Substitute "E" in "SITTEN" with "I" to get "SITTIN."
Insert "G" after "N" in "SITTIN" to get "SITTING."

Therefore,

\[\textsf{Levenshtein}(\texttt{KITTEN}, \texttt{SITTING}) = 3\]

"CAKE" vs "ACKE"

The minimum number of operations to convert "CAKE" into "ACKE" are:

Substitute "C" in "CAKE" with "A" to get "AAKE."
substitute the second "A" in "AAKE" with "C" to get "ACKE."

Therefore,

\[\textsf{Levenshtein}(\texttt{CAKE}, \texttt{ACKE}) = 2\]

Sample code¶

You can test out the Levenshtein distance as follows:

import duckdb
duckdb.sql("SELECT levenshtein('CAKE', 'ACKE')").df().iloc[0,0]

2

Damerau-Levenshtein Distance¶

At a glance

Useful for: Data entry errors e.g. character transpositions and miskeys Splink comparison functions: damerau_levenshtein_level() and damerau_levenshtein_at_thresholds() Returns: An integer (lower is more similar).

Description¶

Damerau-Levenshtein distance is a variation of Levenshtein distance that also includes transposition operations, which are the interchange of adjacent characters. This distance measures the minimum number of operations required to transform one string into another by allowing insertions, deletions, substitutions, and transpositions of characters.

Or, as a formula,

\[\textsf{DamerauLevenshtein}(s_1, s_2) = \min \lbrace \begin{array}{l} \text{insertion , } \text{deletion , } \text{substitution , } \text{transposition} \end{array} \rbrace \]

Examples¶

"KITTEN" vs "SITTING"

The minimum number of operations to convert "KITTEN" into "SITTING" are:

Substitute "K" in "KITTEN" with "S" to get "SITTEN".
Substitute "E" in "SITTEN" with "I" to get "SITTIN".
Insert "G" after "T" in "SITTIN" to get "SITTING".

Therefore,

\[\textsf{DamerauLevenshtein}(\texttt{KITTEN}, \texttt{SITTING}) = 3\]

"CAKE" vs "ACKE"

The minimum number of operations to convert "CAKE" into "ACKE" are:

Transpose "C" and "A" in "CAKE" with "A" to get "ACKE."

Therefore,

\[\textsf{DamerauLevenshtein}(\texttt{CAKE}, \texttt{ACKE}) = 1\]

Sample code¶

You can test out the Damerau-Levenshtein distance as follows:

import duckdb
duckdb.sql("SELECT damerau_levenshtein('CAKE', 'ACKE')").df().iloc[0,0]

1

Jaro Similarity¶

At a glance

Useful for: Strings where all characters are considered equally important, regardless of order e.g.

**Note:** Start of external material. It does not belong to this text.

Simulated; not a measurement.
{"formula": "PdSO3", "space_group": "P2_1/m", "property": "phonon spectrum", "method": {"name": "harmonic phonons by finite displacements in r²SCAN+rVV10", "program": "The DFT code for the forces and phonopy 4.13 for the interpolation, with our own scripts for the force constants and sums", "known_error": "In our tests of r²SCAN on insulators without moments, the highest optical frequency at Γ, without any longitudinal shift, was typically 1.3% from the measured one (91 crystals) and the entropy at 298 K 1.2% (62), with nine in ten within about 6 and 4%, but one soft polar mode was 30% too low."}, "notes": ["The force constants are from frozen waves at 8 distinct wavevectors, on a superlattice that is at least 10 Å across.", "The LO–TO splitting is from Born charges and ε∞ found by perturbation theory with r²SCAN.", "The optical frequencies at Γ are without the shift of the longitudinal modes.", "The sums over the modes are given whether or not the crystal survives to each temperature, and leave out anharmonicity and thermal expansion.", "An instability between the calculated wavevectors could be missed, as could a weak one to a uniform strain.", "The Debye temperature is that of a Debye spectrum with the same mean frequency, and can lie far from the usual one, which rests on the sound waves.", "A negative frequency is an imaginary one.", "Wavevectors q are in the reciprocal axes of the conventional cell."], "caution": "Some of these results are doubtful; see the notes after them.", "structure": {"cell": {"a": 5, "b": 6.343, "c": 5.042, "beta": 119.34}, "sites": [["Pd", "2e", 0.157, 0.25, 0.3517], ["S", "2e", 1.0114, 0.25, 0.6906], ["O", "2e", 0.2816, 0.25, 1.001], ["O", "4f", 0.1983, 0.5679, 0.3555]], "relaxed_in": "r²SCAN+rVV10", "starting_structure": "a calculated one from the Alexandria database"}, "values": {"has_imaginary_modes": false, "highest_frequency_cm-1": 1157, "optical_frequencies_at_gamma_cm-1": [102, 116, 143, 149, 149, 173, 188, 269, 279, 286, 293, 364, 369, 420, 422, 478, 480, 532, 539, 623, 662, 967, 979, 984, 1013, 1078, 1098], "highest_longitudinal_frequency_at_gamma_cm-1": 1157, "frequencies_at_zone_boundary_cm-1": {"q = (1/2, 0, 0)": [22, 26, 73, 77, 119, 139, 145, 153, 170, 204, 268, 274, 289, 294, 366, 367, 421, 424, 473, 485, 533, 535, 629, 672, 976, 982, 990, 995, 1081, 1127], "q = (0, 0, 1/2)": [35, 55, 102, 103, 113, 131, 154, 166, 171, 213, 220, 277, 292, 307, 389, 394, 414, 422, 488, 502, 538, 541, 642, 687, 974, 992, 1003, 1019, 1084, 1139], "q = (1/2, 0, 1/2)": [42, 77, 90, 115, 120, 131, 143, 150, 176, 214, 221, 274, 292, 306, 390, 390, 413, 425, 482, 507, 532, 535, 649, 702, 986, 988, 988, 1027, 1074, 1105], "q = (0, 1/2, 0)": [58, 58, 83, 83, 142, 142, 167, 167, 191, 191, 272, 272, 316, 316, 364, 364, 369, 369, 486, 486, 536, 536, 652, 652, 975, 975, 1057, 1057, 1099, 1099], "q = (1/2, 1/2, 0)": [78, 78, 93, 93, 128, 128, 176, 176, 188, 188, 267, 267, 318, 318, 364, 364, 369, 369, 485, 485, 534, 534, 658, 658, 972, 972, 1045, 1045, 1096, 1096], "q = (1/2, 1/2, 1/2)": [84, 84, 111, 111, 125, 125, 179, 179, 193, 193, 267, 267, 305, 305, 364, 364, 392, 392, 499, 499, 536, 536, 679, 679, 981, 981, 1043, 1043, 1081, 1081], "q = (0, 1/2, 1/2)": [95, 95, 98, 98, 130, 130, 182, 182, 192, 192, 266, 266, 306, 306, 365, 365, 393, 393, 500, 500, 540, 540, 670, 670, 986, 986, 1031, 1031, 1106, 1106]}, "dispersion_cm-1": {"(ζ, 0, 0)": {"ζ = 0": [0, 0, 0, 102, 116, 143, 149, 149, 173, 195, 269, 279, 286, 294, 366, 369, 420, 422, 478, 480, 534, 539, 623, 671, 967, 979, 985, 1013, 1078, 1129], "ζ = 1/4*": [7, 18, 52, 89, 118, 140, 148, 151, 172, 199, 269, 276, 287, 294, 365, 369, 421, 423, 476, 482, 533, 538, 626, 672, 972, 977, 987, 1006, 1079, 1129], "ζ = 1/2": [22, 26, 73, 77, 119, 139, 145, 153, 170, 204, 268, 274, 289, 294, 366, 367, 421, 424, 473, 485, 533, 535, 629, 672, 976, 982, 990, 995, 1081, 1127]}, "(0, ζ, 0)": {"ζ = 0": [0, 0, 0, 102, 116, 143, 149, 152, 173, 188, 269, 279, 286, 293, 364, 369, 422, 435, 479, 480, 532, 539, 623, 662, 979, 984, 1013, 1078, 1095, 1098], "ζ = 1/4*": [21, 34, 94, 106, 121, 132, 156, 172, 172, 182, 270, 273, 295, 305, 364, 368, 399, 409, 480, 483, 534, 539, 635, 662, 977, 977, 1032, 1073, 1097, 1098], "ζ = 1/2": [58, 58, 83, 83, 142, 142, 167, 167, 191, 191, 272, 272, 316, 316, 364, 364, 369, 369, 486, 486, 536, 536, 652, 652, 975, 975, 1057, 1057, 1099, 1099]}, "(0, 0, ζ)": {"ζ = 0": [0, 0, 0, 102, 116, 143, 149, 149, 173, 189, 269, 279, 286, 299, 369, 392, 420, 422, 478, 480, 539, 548, 623, 675, 967, 979, 1013, 1016, 1078, 1147], "ζ = 1/4*": [-16, 28, 89, 90, 126, 134, 154, 159, 179, 186, 241, 280, 293, 303, 370, 402, 416, 423, 481, 494, 539, 545, 633, 680, 970, 988, 1008, 1016, 1080, 1142], "ζ = 1/2": [35, 55, 102, 103, 113, 131, 154, 166, 171, 213, 220, 277, 292, 307, 389, 394, 414, 422, 488, 502, 538, 541, 642, 687, 974, 992, 1003, 1019, 1084, 1139]}}, "density_of_states": {"bin_width_cm-1": 100, "percent_of_modes": [10, 23, 10, 14, 10, 7, 7, 0, 0, 8, 10, 3]}, "mean_frequency_cm-1": 451, "mean_frequency_by_element_cm-1": {"Pd": 182, "S": 591, "O": 495}, "debye_temperature_of_the_mean_frequency_K": 866, "widest_gap_cm-1": 265, "branch_groups": [{"branches": 12, "range_cm-1": [0, 280], "kinetic_energy_percent": {"O": 46, "Pd": 41, "S": 12}}, {"branches": 2, "range_cm-1": [286, 319], "kinetic_energy_percent": {"O": 72, "Pd": 16, "S": 12}}, {"branches": 4, "range_cm-1": [364, 435], "kinetic_energy_percent": {"O": 73, "Pd": 14, "S": 13}}, {"branches": 2, "range_cm-1": [473, 507], "kinetic_energy_percent": {"O": 72, "S": 25}}, {"branches": 2, "range_cm-1": [529, 548], "kinetic_energy_percent": {"O": 74, "S": 24}}, {"branches": 2, "range_cm-1": [623, 702], "kinetic_energy_percent": {"O": 52, "S": 45}}, {"branches": 6, "range_cm-1": [967, 1157], "kinetic_energy_percent": {"O": 69, "S": 31}}], "zero_point_energy_meV_per_atom": 84.0, "vibrational_free_energy_meV_per_atom": {"50 K": 84, "100 K": 82, "200 K": 72, "298 K": 56, "600 K": -27, "1000 K": -190}, "vibrational_entropy_J_per_K_mol_atoms": {"50 K": 1.9, "100 K": 5.7, "200 K": 13.0, "298 K": 19.1, "600 K": 32.9, "1000 K": 44.6}, "isochoric_heat_capacity_J_per_K_mol_atoms": {"50 K": 3.4, "100 K": 7.7, "200 K": 13.6, "298 K": 17.0, "600 K": 21.9, "1000 K": 23.7}, "isochoric_specific_heat_at_298_K_J_per_g_K": 0.457, "mean_on_site_force_constant_N_per_m": {"Pd": 299, "S": 891, "O": 333}, "rms_displacement_along_one_axis_at_298_K_Å": null, "rms_displacement_along_one_axis_at_0_K_Å": null, "rms_displacement_by_axis_at_298_K_Å": null}, "ground_state": {"method": "r²SCAN+rVV10", "program": "dft", "energy_above_hull_meV_per_atom": 53, "magnetic_order": "none"}, "notes_on_the_results": {"notes": ["No mode is imaginary at the wavevectors that were calculated. Between them the interpolation dips to 30i cm⁻¹ in a few modes, which is probably its own error. Calculated directly at q = (0, 0, 1/5), where it gave 25i, the lowest mode is 26 cm⁻¹.", "The zone's boundary is listed only where a wave doubles the cell. The softest mode there has 58% of its kinetic energy on Pd, 25% on O and 17% on S, and moves the atoms mostly along c.", "The displacements are unsettled and may be far off, and the sums at 50 to 200 K are less sure than the rest, since they rest on the longest waves, which the interpolation makes too soft.", "The dispersion's lines are in the reciprocal axes of the conventional cell, and run from Γ up to the wave that doubles the primitive cell. A point with * is interpolated, which is least sure for the lowest branches, and can make a real mode imaginary. At ζ = 0 the longitudinal modes have their shift for that direction. Here the interpolation may well make the lowest modes too soft.", "The remaining notes are on the crystal's structure and ground state.", "Learned potentials relaxed some other structures of this formula and put them higher, and DFT didn't calculate them, so one may still be lower.", "In our tests on compounds of Rh, Ir, Pd, Pt or Au with oxygen or a halogen, so narrow a gap in r²SCAN+rVV10 was typically 45 to 65% narrower than HSE06's, which may itself be too wide."]}, "run_times": {"this_property": ["r²SCAN+rVV10 single point, 2 runs (10 atoms): 9 s (180 k-points) and 10 s (192 k-points) on 4 vCPUs (AMD EPYC).", "r²SCAN+rVV10 single point, 86 runs: from 5 s (10 atoms, 192 k-points) to 39 s (50 atoms, 36 k-points) on 16 vCPUs, summing to 20 min.", "r²SCAN DFPT permittivity and Born charges with their ground state (10 atoms, 160 k-points, 648-point k-mesh for the density and further k-points of its own for the field's response): 4.9 min on 4 vCPUs (AMD EPYC 9R45).", "phonopy, phonon spectrum and thermal properties from given force constants (10 atoms): 3 s on 4 vCPUs (Intel Xeon).", "phonopy, phonon density of states from given force constants (10 atoms): 2 s on 4 vCPUs (Intel Xeon).", "phonopy, phonon dispersion from given force constants (10 atoms): 1 s on 4 vCPUs (Intel Xeon).", "Together these used 5.8 vCPU-hours."]}}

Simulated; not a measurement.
{"property": "binding of a point defect to a dislocation", "host": "Si", "host_structure": "diamond-cubic", "dislocation": "perfect 60° dislocation", "burgers_vector": "1/2⟨110⟩, 3.85 Å long", "line": "⟨110⟩", "glide_plane": "{111}", "form": "glide set, with a 5/7 ring and its core atoms paired along the line (rings as seen along the line)", "defect": "C in place of Si", "series": ["Substitutes for Si, and its vacancy, at the perfect 60° dislocation (glide set) in Si, by defect", "C in place of Si at the dislocations of Si, by dislocation", "Substitutional C at the perfect 60° dislocation (glide set) in diamond-cubic elements, by host"], "definition": "The defect's energy in the perfect crystal less that at its best place found at the core, each over the same cell without it, so that a positive value means attraction. The defect is defined by the atoms added and removed, and may take any shape. The main value has the Fermi level at the middle of each method's own gap, and on each side the charge that HSE06 makes stable there, among those found. The cores' own bands keep their filling.", "cell": "A periodic cell of 576 atoms, 15.4 Å long along the line, has two straight dislocations of opposite sign. Each lies 18 Å from the nearest other, and the cell was strained to cancel its mean stress, except along the line. They were begun undissociated, and the cell is too small for widely split partials. One dislocation takes the defect.", "method": "Plane-wave PAW DFT in our DFT code, at 0 K, with no vibrations or spin–orbit coupling. Every run has a cutoff of 330 eV (the middle of its fade, and below the program's default for many elements) and Gaussian smearing of 0.01 eV. r²SCAN relaxed the structures, at its own lattice. The values in HSE06 and a dielectric-dependent r²SCAN hybrid (8.5% exact exchange, which is 1/ε∞ in r²SCAN) are single points on those. Each supercell's energy follows our DFT code's search for lower electronic states, magnetic ones included. The reference is a perfect supercell of 576 atoms with the same length along the line. Forces are under 0.02 eV/Å, at the k-point (¼, ¼, ¼). Charged cells have Kumagai and Oba's correction, with r²SCAN's static permittivity (a mean of 11.7), and the two cells are aligned by the potential at the atoms farthest from the cores. A charge counts only where our own test finds its carriers bound to the defect, and not spread through the cell or along a core. A carrier that only a hybrid's own relaxation would trap is missed.", "search": "At the core the learned potential PET-MAD made 79 relaxations, from unlike sites and from random leaps. At each charge of the main search another learned potential relaxed 59 starts. DFT relaxed 12 structures: the lowest of those and some sites picked for their strain or bonding, and at other charges its own lowest and some with a bond opened. The perfect crystal was searched likewise, with 3 in DFT.", "known_errors": "This kind of calculation missed its small check against measurements. In Si, r²SCAN binds neutral O 44% and neutral B 90% more strongly than measured, and neutral Au 53% more weakly, though measurements average over sites. A weaker check of sites, mostly against images of nitride alloys, passed with 9 of 10: in eight cases in GaN, AlN and diamond (four from one experiment) r²SCAN puts the solute on the observed side of the core, as its size alone would, and in GaN it picks the dislocation that gathers more Al, but not the one that gathers more Mg. Binding energies in other hosts, and the charge levels, are unchecked. In 15 repeats, a cell with 1.8 times the atoms changed r²SCAN's binding by 0.025 eV (3%) on average, and by up to 0.08 eV (20%) for a charged dopant in GaAs. In 5, a longer line changed it by 0.016 eV (1%) on average. In 29 random cases, two searches from different seeds, one twice as wide and neither with exchanges of atoms, gave main values within 0.05 eV in 25. For a vacancy and an interstitial in SiC they differed by 0.6 and 0.7 eV (19 and 66%). In 6 cases the energy at some charge differed by over 0.1 eV, so the other charges and the levels are less sure. On 16 bindings in Si, Ge, SiC, GaN, GaAs and CdTe, r²SCAN in VASP differed by 0.02 eV (2%) on average, and by at most 0.07 eV (5%). In 48 tests of r²SCAN, PBEsol and RPBE on small cells, these settings gave forces within 0.5% of those at 600 eV with the default cores.", "doubts": ["Some of these results are doubtful; see the notes after them."], "charge": {"at_the_core": 0, "in_the_perfect_crystal": 0}, "binding_energy_eV": {"r²SCAN": 1.33, "HSE06": 1.37, "dielectric-dependent r²SCAN hybrid": 1.37}, "agreement": "All find attraction. They span 0.04 eV, or 3% of their mean size.", "by_charge": {"+2": {"r²SCAN at the core": "leaves holes in a band", "r²SCAN in the perfect crystal": "leaves holes in a band"}, "0": {"r²SCAN at the core": "4 Si at 1.93–1.98 Å, 0.0 μB", "r²SCAN in the perfect crystal": "4 Si at 2.01–2.02 Å, 0.0 μB", "binding_eV": {"r²SCAN": 1.33, "HSE06": 1.37}}, "−2": {"r²SCAN at the core": "leaves electrons in a band", "r²SCAN in the perfect crystal": "leaves electrons in a band"}}, "charge_levels": {"about": "Transitions between the charges that count, in eV above the perfect crystal's valence edge, so with no shallow, hydrogen-like ones. HSE06 has only the charges that r²SCAN makes stable in or near its gap, at the core or in the crystal. The core's are given only within the window in which the clean core stays neutral, as judged by the clean array's bands and by opening a bond to trap two carriers.", "r²SCAN": {"crystal's_gap": 0.77, "in_the_perfect_crystal": "none found", "window": [0.21, 0.34], "at_the_core": "none found", "binding_eV_with_the_Fermi_level_at_the_window's_ends": [1.33, 1.33]}, "HSE06": {"crystal's_gap": 1.15, "in_the_perfect_crystal": "none found", "window": [0.23, 0.73], "at_the_core": "none found", "binding_eV_with_the_Fermi_level_at_the_window's_ends": [1.37, 1.37]}}, "by_place": {"about": "r²SCAN's binding at each unlike place that it relaxed, with the charge 0 there and in the perfect crystal.", "columns": ["x from the core's middle (Å)", "y", "the clean site's volume (% over the crystal's)", "nearest atoms", "binding (eV)"], "rows": [[-1.0, 2.8, -7.7, "4 Si at 1.93–1.98 Å", 1.33], [-2.0, 3.5, -9.1, "4 Si at 1.93–1.98 Å", 1.3], [1.2, 3.5, -8.1, "4 Si at 1.93–2.04 Å", 1.11], [-0.5, 0.6, 2.6, "4 Si at 1.93–2.10 Å", 0.2], [-9.8, 8.7, 0.2, "4 Si at 2.00–2.02 Å", -0.01, "between the dislocations"], [-0.6, -3.8, 15.1, "4 Si at 2.01–2.25 Å", -1.57]]}, "structures_in_r²SCAN": {"about": "Of the main states. Atoms are given in Å from the guest, with z along the line, and at the core y normal to {111}. The crystal's nearest neighbours are 2.36 Å apart.", "clean_core": {"period_ang": 7.7, "in_7.70_ang_of_line": {"rings_of_3_4_5_or_7_atoms": {"5": 5, "7": 6}, "atoms_without_their_four_usual_neighbours": {}}, "shortest_and_longest_bonds_ang": {"Si–Si": [2.28, 2.54]}, "least_and_greatest_bond_angle_deg": [91, 138]}, "at_the_core": {"ang_from_the_core's_middle": 2.9, "side": "the extra half-plane's (compressed)", "clean_site's_Voronoi_volume_percent_over_the_crystal's": -7.7, "clean_site's_neighbours": {"Si": 4}, "electron's_potential_energy_at_the_clean_site_over_the_far_atoms'_eV": 0.44, "nearest_atoms": "4 Si at 1.93–1.98 Å", "ang_off_its_site": 0.06, "host_atoms_that_moved_over_0.3_bonds": 0, "Lowdin_charge_e": -0.83, "moment_added_to_the_cell_muB": 0.0, "atoms": ["C 0.00 0.00 0.00", "Si 0.29 -1.91 -0.14", "Si 1.82 0.62 -0.30", "Si -0.94 0.63 -1.59", "Si -0.87 0.47 1.71", "Si 3.03 -0.19 1.47", "Si 0.38 -2.23 -2.57", "Si -3.03 -0.36 -1.69", "Si 2.42 -2.39 0.97", "Si -1.09 2.81 1.88", "Si 2.07 2.92 -0.29", "Si 0.03 -0.14 -3.62", "Si -1.14 2.92 -1.88", "Si -3.02 -0.35 2.06", "Si -1.45 -3.35 0.46", "Si 3.02 -0.22 -2.27", "Si 0.03 -0.20 3.87", "Si -2.73 -2.72 -1.48", "Si 2.13 0.63 3.50", "Si 1.04 3.68 1.68"]}, "in_the_perfect_crystal": {"nearest_atoms": "4 Si at 2.01–2.02 Å", "ang_off_its_site": 0.0, "host_atoms_that_moved_over_0.3_bonds": 0, "Lowdin_charge_e": -0.77, "moment_added_to_the_cell_muB": 0.0, "relaxation_volume_from_the_cell's_pressure_ang3": -25.1, "atoms": ["C 0.00 0.00 0.00", "Si 0.00 2.01 0.00", "Si -1.90 -0.67 0.00", "Si 0.95 -0.67 1.65", "Si 0.95 -0.67 -1.65", "Si -1.08 3.05 1.88", "Si -1.08 3.05 -1.88", "Si -3.24 0.00 -1.88", "Si -3.24 0.00 1.88", "Si -2.15 -3.06 0.00", "Si 1.08 -3.06 1.87", "Si 1.08 -3.06 -1.87", "Si 2.17 3.05 0.00", "Si 3.24 0.01 1.87", "Si 3.24 0.01 -1.87", "Si 0.00 0.00 -3.76", "Si 0.00 0.00 3.76"]}}, "notes_on_the_results": {"doubts": ["In r²SCAN the clean cell would itself take up charge at that Fermi level, so the neutral line isn't the true reference there."]}, "run_times": ["r²SCAN relaxation of the host alone in the dipole's cell, with a search for lower electronic states, in our DFT code (576 atoms): 521 s on 32 vCPUs (Intel Xeon).", "a search of a defect's sites and shapes, with the learned potential PET-MAD, 2 runs (576 atoms): 168 to 194 s each on 16 vCPUs (Intel Xeon).", "r²SCAN relaxation of the defect in the dipole's cell, with a search for lower electronic states, in our DFT code, 12 runs (576 atoms): 342 to 2,094 s each on 32 vCPUs (AMD EPYC, Intel Xeon).", "relaxations with a learned potential, and not DFT, 6 runs (576 atoms): 4 to 11 s each on one shared H100.", "HSE06 single point of the defect in the dipole's cell, with a search for lower electronic states, in our DFT code (576 atoms): 47 s on one H100.", "HSE06 single point of the host alone in the dipole's cell, with a search for lower electronic states, in our DFT code (576 atoms): 46 s on one H200.", "r²SCAN relaxation of carriers that the clean core traps, in the dipole's cell, with a search for lower electronic states, in our DFT code, 2 runs (576 atoms): 480 to 506 s each on 32 vCPUs (AMD EPYC).", "dielectric-dependent r²SCAN hybrid single point of the defect in the dipole's cell, with a search for lower electronic states, in our DFT code (576 atoms): 61 s on one H100.", "dielectric-dependent r²SCAN hybrid single point of the host alone in the dipole's cell, with a search for lower electronic states, in our DFT code (576 atoms): 60 s on one H200.", "r²SCAN relaxation of the host alone in the perfect supercell, with a search for lower electronic states, in our DFT code (576 atoms): 321 s on 32 vCPUs (AMD EPYC).", "r²SCAN relaxation of the defect in the perfect supercell, with a search for lower electronic states, in our DFT code, 3 runs (576 atoms): 323 to 426 s each on 32 vCPUs (AMD EPYC).", "HSE06 single point of the defect in the perfect supercell, with a search for lower electronic states, in our DFT code (576 atoms): 44 s on one H200.", "HSE06 single point of the host alone in the perfect supercell, with a search for lower electronic states, in our DFT code (576 atoms): 47 s on one H100.", "dielectric-dependent r²SCAN hybrid single point of the defect in the perfect supercell, with a search for lower electronic states, in our DFT code (576 atoms): 59 s on one H200.", "dielectric-dependent r²SCAN hybrid single point of the host alone in the perfect supercell, with a search for lower electronic states, in our DFT code (576 atoms): 56 s on one H200."]}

ID numbers Splink comparison functions: jaro_level() and jaro_at_thresholds() Returns: A score between 0 and 1 (higher is more similar)

Description¶

Jaro similarity is a measure of similarity between two strings. It takes into account the number and order of matching characters, as well as the number of transpositions needed to make the strings identical.

Jaro similarity considers:

The number of matching characters (characters in the same position in both strings).
The number of transpositions (pairs of characters that are not in the same position in both strings).

Or, as a formula:

\[\textsf{Jaro}(s_1, s_2) = \frac{1}{3} \left[ \frac{m}{|s_1|} + \frac{m}{|s_2|} + \frac{m-t}{m} \right]\]

where:

\(s_1\) and \(s_2\) are the two strings being compared
\(m\) is the number of common characters (which are considered matching only if they are the same and not farther than \(\left\lfloor \frac{\min(|s_1|,|s_2|)}{2} \right\rfloor - 1\) characters apart)
\(t\) is the number of transpositions (which is calculated as the number of matching characters that are not in the right order divided by two).

Examples¶

"MARTHA" vs "MARHTA":

There are four matching characters: "M", "A", "R", and "T".
There is one transposition: the fifth character in "MARTHA" ("H") is not in the same position as the fifth character in "MARHTA" ("T").
We calculate the Jaro similarity using the formula:

\[\textsf{Jaro}(\texttt{MARTHA}, \texttt{MARHTA}) = \frac{1}{3} \left[ \frac{4}{6} + \frac{4}{6} + \frac{4-1}{4} \right] = 0.944\]

"MARTHA" vs "AMRTHA":

There are four matching characters: "M", "A", "R", and "T".
There is one transposition: the first character in "MARTHA" ("M") is not in the same position as the first character in "AMRTHA" ("T").
We calculate the Jaro similarity using the formula:

\[\textsf{Jaro}(\texttt{MARTHA}, \texttt{AMRTHA}) = \frac{1}{3} \left[ \frac{4}{6} + \frac{4}{6} + \frac{4-1}{4} \right] = 0.944\]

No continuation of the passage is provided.